As things currently stand, A.J. Cole, Edwin Jackson, Erick Fedde, and Tommy Milone are gearing up for a Spring Training competition to determine the fifth starter. Although none of these are big-name pitchers, like Nats fans have grown accustomed to, that is completely fine.
With the current state of the division, the Nats are all but guaranteed to make the postseason. FanGraphs, who is extremely conservative, has the Nats projected to win the division by 11 games. For reference, the Nats were projected to win the division by one game last year and won by 20.
The Nats’ catching situation is also in flux. Matt Wieters, who is coming off of the worst season of his career, is set to serve as the primary catcher. Longtime National Jose Lobaton departed for New York, leaving the Nats without a clear back-up.
Now, Miguel Montero, Pedro Severino, and Raudy Read are set to compete for the job. Although there is talk of possibly acquiring J.T. Realmuto, the Nats would be just fine addressing the hole with an in-house candidate.

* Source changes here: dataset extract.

Computed values

With GGA-PBEsol, we obtain for ErFe2Si2 (space group I4/mmm) (+2% biaxial strain in the (001) plane) a total magnetic moment per atom of 0.62 μB/atom. With r²SCAN, we obtain for MnFe2Pb3 (space group Cmmm, No. 65) a total magnetic moment per atom of 1.49 μB/atom. With vdW-DF, we obtain for Ba2Mn3As2O2 (space group I-4m2, No. 119) a total magnetic moment per atom of 0.50 μB/atom. With GGA-PBEsol, we obtain for La2Ru3Mn (space group R-3m) a total magnetic moment per atom of 0.50 μB/atom. With PBEsol+SOC, we obtain for NaIrF6 (space group R-3) a total magnetic moment per atom of 0.15 μB/atom. With GGA-PBEsol, we obtain for Co2Ni4Pt3 (space group C2/m, No. 12) a total magnetic moment per atom of 0.80 μB/atom. With LDA, we obtain for L12 MnNi3 (-1% strain applied along the [001] axis) a total magnetic moment per atom of 1.07 μB/atom. Measurements on unstrained MnNi3 (Cu3Au type (L1_2), Pm-3m) find a saturation moment per atom of 1.02 μB. With PBEsol+SOC, we obtain for Mn2As (space group P4/nmm, No. 129) a total magnetic moment per atom of 1.97 μB/atom. With GGA-PBEsol, we obtain for CoNi3In4 (space group Im-3m, No. 229) a total magnetic moment per atom of 0.14 μB/atom. With mTASK, we obtain for K2FeGeTe4 (space group I-42m, No. 121) (+1% strain applied along the [001] axis) a total magnetic moment per atom of 0.50 μB/atom. With rVV10, we obtain for VMoSe4 (space group P-6m2, No. 187) a total magnetic moment per atom of 0.16 μB/atom. With AM05, we obtain for VAu (space group P4/nmm) a total magnetic moment per atom of 0.24 μB/atom. With AM05, we obtain for Mn2Fe2HfZrSi4 (space group C222) a total magnetic moment per atom of 0.75 μB/atom. Calculations on Ba2GdSbO6 (space group Fm-3m) with GGA-PBEsol yield a total magnetic moment per atom of 0.70 μB/atom. Calculations on Ag2CdVTe4 (space group I-42m, No. 121) with r²SCAN yield a total magnetic moment per atom of 0.13 μB/atom. Calculations on MnO (space group P6_3mc, No. 186) (cell parameters taken from CdO) with TPSS yield a total magnetic moment per atom of 2.50 μB/atom. Calculations on CrPb3SeTe3 (space group R3m) with r²SCAN yield a total magnetic moment per atom of 0.50 μB/atom. With LDA+SOC, we obtain for L10 CoPt (space group P4/mmm, No. 123) (+2% strain applied along the [001] axis) a total magnetic moment per atom of 1.04 μB/atom. When unstrained CoPt (P4/mmm) is measured, the net moment is 1.2 μB/atom. With GGA-PBEsol, we obtain for MgTaCo2 (space group P4/mmm, No. 123) a total magnetic moment per atom of 0.13 μB/atom. Calculations on CrSi2 (space group P4/mmm, No. 123) with WC (remark: not the ground state) yield a total magnetic moment per atom of 0.52 μB/atom. With GGA-PBEsol, we obtain for ReAg8 (space group I4/mmm, No. 139) a total magnetic moment per atom of 0.18 μB/atom. Calculations on TiRuNiAl (space group F-43m, No. 216) (cell parameters taken from TiRuRhAl) with LDA yield a total magnetic moment per atom of 0.00 μB/atom. Calculations on HfFe3Al2 (space group Cmmm, No. 65) with GGA-PBEsol yield a total magnetic moment per atom of 0.22 μB/atom. Calculations on NaPVO4 (space group I-4, No. 82) with HSE yield a total magnetic moment per atom of 0.43 μB/atom.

While Realmuto would certainly be a welcome addition, it is not necessary.
All in all, the Nats are entering the season with much more uncertainty than they typically have. But, that is perfectly fine. Any holes that they have now can easily be addressed at the mid-season trade deadline.
As Mike Rizzo says, “The division is won in the off-season; the World Series is won at the trade deadline.”